Some telltale signs of these dynamics have been on display over the last week or so, with a new batch of meme stocks emerging. For example, Kohl’s (KSS), Opendoor Technologies (OPEN), Krispy Kreme (DNUT), GoPro (GPRO), and Beyond Meat (BYND) have seen major volatility this week, with the stocks experiencing 20-30 percent intraday price swings and trading volumes surging to over 22 times the norm.
Daily Trading Volumes Relative to H1 2025

Always Lurking
Perhaps the most common behavioral tendency investors deal with is loss aversion. This deep-seated psychological bias is particularly salient during periods of high volatility and uncertainty.
Loss aversion is a cornerstone concept of behavioral finance. It refers to the tendency people have to feel the pain of a loss more intensely than the pleasure derived from an equivalent gain (e.g. if your net worth is a million dollars, losing a million dollars would likely be far worse than winning a million dollars). This asymmetry means that investors are often more motivated by the desire to avoid a loss than they are by the prospect of making a gain.
There are many different facets to loss aversion, but the current environment of scary headlines, reemerging inflation fears, and market volatility can trigger its destructive aspects. One such example is panic selling, when investors get scared and indiscriminately sell their holdings during a drawdown or emergence of negative news. The sell-off following the April 2025 tariff announcements serves as a recent example of this.
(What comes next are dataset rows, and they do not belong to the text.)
| crystal | space group | system | functional | remark | result |
|---|---|---|---|---|---|
| gas-phase dissociative ionization e⁻ + AlMeI2 → AlI2 + CH3⁺ + 2 e⁻ | - | - | PBE0-D3(BJ)//ωB97X-D3(BJ) | not checked against measurements | thermochemical threshold energy at 0 K 13.26 eV |
| a-Al₂O₃ with an OH site density of 7.2 sites/nm² | - | reaction iPrOH → OiPr* + H* (by O-H scission; iPrOH = isopropanol), 1.11 nm² supercell | optB88-vdW//r2SCAN+rVV10 | not checked against measurements; one patch of a glass that a learned potential made; the product is barely a minimum; the slab has a lower form | reaction energy (from the separated reactants to the adsorbed products) -0.69 eV |
| rutile TiO₂ supercell (8 formula units) with 1 Al and 1 Ta substituting for Ti atoms | - | epitaxial (001) film at a biaxial strain of 0%, most stable of the arrangements tested, Cm phase | r2SCAN+rVV10 | not checked against measurements | effective coordination number of Al 6; largest displacement of Al from its ideal site 0.01 Å; mean bond length of Ta 1.975 Å; shortest bond of Ta 1.954 Å; effective coordination number of Ta 6; largest displacement of Ta from its ideal site 0.04 Å |
| [Ru(NH₃)₃(H₂O)₃]²⁺(aq) | - | singlet octahedral complex | ωB97M-V/SMD//B3LYP-D4 with no outer waters | - | HOMO energy -7.830 eV; LUMO energy (may be a diffuse state) 0.447 eV; continuum solvation energy -841.2 kJ/mol; dipole moment (about the center of mass) 1.89 D |
| TaCp(CO) adsorbed on Al-terminated Al3Ta(110) | - | - | rev-vdW-DF2 | - | longest C-C bond length within the adsorbate 1.43 Å; C-O bond length within the adsorbate 1.36 Å |
| amorphous 2:1:3 indium-gallium-zinc oxide | - | In atom (neighbours O at 2.11, 2.13, 2.18, 2.22, 2.27 and 2.36 Å; nearest metal In at 3.07 Å; 4.39 Å from the defect) at an O vacancy holding one H (charge 0; as H on metal; the missing O was bonded to 2 In, 1 Ga and 1 Zn; nearest metals In at 1.7 Å, In at 1.8 Å, Ga at 2.5 Å, Zn at 2.6 Å and Zn at 3.2 Å) | HSE06 on r2SCAN geometries | not checked against measurements; a learned potential made the glass; this method's Ga and In couplings were 30 to 70% too small in two measured radicals; the isotropic part lacks core polarization; this form is never the stable one in HSE06 | isotropic ¹¹⁵In hyperfine coupling -24.0 MHz; principal ¹¹⁵In hyperfine value (smallest in size) -23.4 MHz; principal ¹¹⁵In hyperfine value (middle in size) -24.0 MHz; principal ¹¹⁵In hyperfine value (largest in size) -24.5 MHz |
| AlClF adsorbed on Al/Co-terminated CoAl(110) | - | - | optB88-vdW//rev-vdW-DF2 | the same calculation in rev-vdW-DF2 missed its lab check | formation energy (against Al(s), HCl(g), HF(g) and H2(g)) -4.21 eV |
| gas-phase reaction BBr3 + H2O → BBr2(OH) + HBr | - | - | r2SCAN-D4//PBE0-D3(BJ) | not checked against measurements; the barrier from the reactants' complex may be much higher | activation enthalpy at 298 K (one step, from separated reactants) 13.5 kJ/mol |
| a-Ta₂O₅ with an OH site density of 4.7 sites/nm² | - | reaction [C4H9O3P]H* + HfCl4 → [C4H9O3P]HfCl3* + HCl at a full inhibitor layer of butylphosphonic acid (bound by BuPO3H2 + OH* → PC4H10O3* + H2O; 4.7 per nm²), less one molecule per cell,, surface cell area 1.27 nm², p = 10 Pa | transition-state theory on r2SCAN+rVV10 | not checked against measurements; a chelated product may be lower; from a constrained structure, not a true saddle; one patch of a glass that a learned potential made; the products lie above the transition state; the reference layer relaxed to a lower form; the slab has a lower form; with estimated vibrations | log10 of the net rate per site in s⁻¹, ignoring competing reactions (150 °C) 0.3; log10 of the net rate per site in s⁻¹, ignoring competing reactions (250 °C) 3.2; log10 of the net rate per site in s⁻¹, ignoring competing reactions (350 °C) 4.0 |
| clean Co(0001) | - | C atom (bonded to H and 2 C, and to 2 Co of the surface) of intact adsorbed acetylacetone (enol), coverage 1.19 × 10¹⁴ cm⁻² | r2SCAN ΔSCF on r2SCAN+rVV10 geometries | not checked against measurements | core-level C 1s binding-energy shift (relative to C bonded to H and 2 C in gaseous Hacac, after adding the adsorbate-free surface's work function) -0.61 eV; initial-state part of the C 1s shift (relative to C bonded to H and 2 C in gaseous Hacac, after adding the adsorbate-free surface's work function) 2.40 eV; final-state (screening) part of the C 1s shift (relative to C bonded to H and 2 C in gaseous Hacac, after adding the adsorbate-free surface's work function) -3.01 eV |
| zinc blende GaAs | F4̄3m | Si-for-Ga substitution next to an O-for-As substitution (SiGa–OAs), charge +2, atom: Si with 1 O at 1.63 Å and 3 As at 2.40 to 2.48 Å, part of the defect | r²SCAN | - | Bader charge of Si (ground state) 1.81 e |
| gaseous CoMe(CO)4 | - | name: tetracarbonyl(methyl)cobalt | ωB97X-D3(BJ) | - | zero-point energy 1.933 eV |
| N-site Ge substitutional in a freestanding hexagonal BN sheet | - | - | HSE | depends on the cell's size; a lower bound, as the guest's own compounds aren't counted; not checked against measurements | formation energy when neutral (B-rich, with Ge from diamond-structure Ge) 5.28 eV; formation energy when neutral (N-rich, with Ge from diamond-structure Ge) 7.95 eV |
| dissociation of adsorbed CH₂CH₂OH into adsorbed CH₂CHOH and H on W(110) | - | - | RPBE//rev-vdW-DF2 | not checked against measurements | reaction energy (each species adsorbed separately) -0.47 eV |
| SF₆/C54-TiSi₂(001), clean surface | - | coverage 0.64 per nm², reacted: split into SF3 (on Si) and 3 × F (on Ti), 3 S-F bonds opened | r2SCAN+rVV10 | not checked against measurements; the thin slab distorts; the surface is metastable, as it has a lower form | reactive adsorption energy from the gas (negative if exothermic) -6.80 eV |
| dissociation of adsorbed SiH₄ to adsorbed SiH₃ and H on Ru(0001) with 1.9 preadsorbed acetylacetonate ligands per nm² | - | 1.59 nm² cell, acac: acetylacetonate | harmonic transition-state theory on RPBE//rev-vdW-DF2 | a bond is so stretched that an adsorbate may be little more than its pieces; may be too fast, as any rise to the separated fragments isn't counted | log10 of the backward rate constant in s⁻¹ (300 °C, per site at unit coverages) 10.0 |
| AlN(10-10), with one F on each top Al and one H on each top N | - | band of the bend of NH bonded to three Al (12 modes per cell), cell area 0.9 nm² | r2SCAN+rVV10 | not checked against measurements | infrared intensity (per cell, field normal to the surface) 41 km/mol |
| low-density amorphous InGaZnO₄ (4.75 g/cm³) | - | O atom (bonded to 1 In and 3 Ga; 3.70 Å from the defect) at an O vacancy (charge +2; the missing O was bonded to 1 In, 1 Ga and 2 Zn; nearest metals Zn at 2.0 Å, Ga at 2.1 Å, Zn at 2.1 Å, In at 2.9 Å and Zn at 3.1 Å) | r²SCAN | such values missed their lab check; a learned potential made the glass | quadrupole coupling C_Q of ¹⁷O 3.02 MHz; field-gradient asymmetry η 0.21 |
| interstitial La in amorphous TiO₂ | - | q = +3, mean over supercells | r²SCAN | a learned potential made the glass | Bader charge of La (at the transition state of migration) 2.17 e; net spin moment (at the transition state of migration) 0 μB; distance from La to its nearest atom (at the transition state of migration) 2.19 Å; strain energy of the glass (at the transition state of migration) 5.79 eV |
| gaseous CFI | - | name: fluoroiodomethylene | ωB97X-D3(BJ) | - | zero-point energy 0.133 eV |
| YRh₂Si₂ | I4/mmm | - | HSE | not checked against measurements | product ρλ of resistivity and mean free path (constant mean free path, along a) 20.5 ×10⁻¹⁶ Ω m²; product ρλ of resistivity and mean free path (constant mean free path, along c) 11.7 ×10⁻¹⁶ Ω m²; product ρλ of resistivity and mean free path (constant mean free path, averaged over directions) 16.4 ×10⁻¹⁶ Ω m² |
| clean Mo(110) surface after uptake of 7.2 S atoms/nm² | - | 0.84 nm² surface cell | rev-vdW-DF2//r2SCAN+rVV10 | r2SCAN+rVV10 missed its lab check on level shifts | work function 5.23 eV; change in work function from the unmodified surface 0.45 eV |
| the gas-phase reaction AlHBr2 → AlBr + HBr | - | - | ωB97M(2)//PBE0-D3(BJ) | the same calculation in ωB97M-V missed its lab check | reaction enthalpy at 298 K 205.7 kJ/mol |
| CH₂CH_ad → CH₂_ad + CH_ad on ZrSi₂(021) (Si-term., c < a < b) | - | - | harmonic transition-state theory on RPBE//rev-vdW-DF2 | - | log10 of the forward rate constant in s⁻¹ (200 °C) 2.4; log10 of the forward rate constant in s⁻¹ (300 °C) 4.3; log10 of the forward rate constant in s⁻¹ (400 °C) 5.6; log10 of the backward rate constant in s⁻¹ (300 °C, per site at unit coverages) 2.5 |
| gaseous [MgBr2]2 | - | name: magnesium dibromide dimer | ωB97X-D3(BJ) | - | Hirshfeld charge on each Mg atom 0.50 e; least positive Hirshfeld charge on one Br atom -0.34 e; most positive Hirshfeld charge on one Br atom -0.15 e |
| gas-phase dissociation MoCp2Br → MoCpBr + Cp | - | - | B2GP-PLYP-D3(BJ)//ωB97X-D3(BJ) | not checked against measurements | bond dissociation energy at 0 K 3.93 eV |
| bixbyite In2O3 | Ia-3 | interstitial N, charge 0, C1 symmetry, local vibrational mode: the highest of 3, mainly a stretch of O-N | r²SCAN | its lab check passed, but had no case like this | isotope shift of the harmonic wavenumber (¹⁵N in place of ¹⁴N at the defect's N) -19.3 cm-1; isotope shift of the harmonic wavenumber (¹⁸O in place of ¹⁶O at an O 1.35 Å from the defect's N) -32.4 cm-1 |
| HfZrO4 | Pc | Si on Hf's site, polar orthorhombic phase, Hf and Zr in alternate (001) planes, charge 0, atom: O with 1 Si at 1.71 Å, 2 Zr at 2.17 to 2.37 Å and 1 Hf at 2.22 Å, 1.7 Å from the defect | PBEsol ΔSCF on r2SCAN geometries | such values missed their lab check | core-level O 1s binding-energy shift (relative to the same site in the perfect crystal) 1.55 eV; core-level O 1s binding-energy shift (relative to the mean over O's sites in the perfect crystal) 1.33 eV |
| C | Fd-3m | F on C's site, charge -1, 2 unpaired electrons, no free-carrier scattering | HSE06 (partly with r2SCAN force constants) + T-matrix and Boltzmann transport | the same calculation in r2SCAN missed its lab check on dopants that give free carriers; leaves out scattering by the defect's spin or reorientation; from a small supercell, whose images affect the defect strongly | lattice thermal conductivity at 300 K (1e17 defects/cm³) 2600 W/(m K); lattice thermal conductivity at 300 K (1e18 defects/cm³) 2440 W/(m K); lattice thermal conductivity at 300 K (1e19 defects/cm³) 1700 W/(m K); lattice thermal conductivity at 300 K (1e20 defects/cm³) 668 W/(m K); lattice thermal conductivity at 300 K (1e21 defects/cm³) 235 W/(m K) |
| clean Ir(111) | - | Cl atom (bonded to 3 Ir of the surface; one of 2 alike) of reacted Cl2 (split into 2 × Cl (on Ir)), coverage 0.98 × 10¹⁴ cm⁻² | PBEsol ΔSCF on r2SCAN+rVV10 geometries | other products may be lower | core-level Cl 2p3/2 binding energy (from the Fermi level, calibrated to one measured line) 198.92 eV |
| wurtzite GaN with 4.17% Li and 8.33% Si on the cation sublattice | - | fully relaxed Ga₄₂Si₄Li₂N₄₈ supercell, one special quasi-random structure | r2SCAN+rVV10 | - | mean Bader charge of Ga 1.67 e; mean Bader charge of Si 3.15 e; mean Bader charge of Li 0.87 e; mean Bader charge of N -1.76 e |
| a 6-atom Ru cluster on bare CoSi2(111), ending in a Si-Co-Si trilayer | - | lowest form found, unreacted with the surface | r2SCAN+rVV10 | this method missed its lab check; the flat form isn't level | binding energy per atom against isolated adatoms (positive if bound) -0.67 eV; energy to detach one atom as an isolated adatom -0.75 eV; energy per atom relative to the bulk metal 0.40 eV; binding energy per atom against free atoms (positive if bound) 6.27 eV |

The S&P 500 fell sharply as investors reacted to the new uncertainty, with many selling first and asking questions later.
With the S&P 500 now near a record high, one would think that investor bullishness would be back to where it was early in the year. We can proxy for this by looking at dealer positioning in S&P 500 futures, which is updated weekly. Basically, because dealers generally position themselves on the opposite side of investors (in order to maintain overall neutral exposure), we can get an idea of how investors feel. The latest data shows that dealer positioning has gotten less negative since March and is the least negative since early 2024, which means that investors have gotten more negative.
Dealer Positioning in S&P 500 Futures

While panic selling is one way loss aversion can manifest, another is through a phenomenon called the disposition effect. As we discussed last year, this is the tendency for investors to sell their winning investments too early while holding on to their losing investments for too long. The reluctance to sell a losing asset is a direct consequence of loss aversion; selling would mean “realizing” a loss, which is psychologically painful and forces the investor to admit they made a mistake.
In today’s market, with its stark divergence between a few high-flying stocks and many laggards, the temptation to lock in gains on winners prematurely or hold on to losers in the hope they will “get back to even” is particularly strong. This behavior can trap capital in underperforming assets and prevent investors from letting their successful investments compound over the long term.
Think, Then React
The market will always present new narratives, new uncertainties, and new temptations. Succeeding as an investor over the long term isn’t about being able to predict the future, though that would definitely help. We can’t fully rid ourselves of the emotions that seep into the investment process — we’re human after all — but by understanding our biases and having a plan, we can manage them more effectively.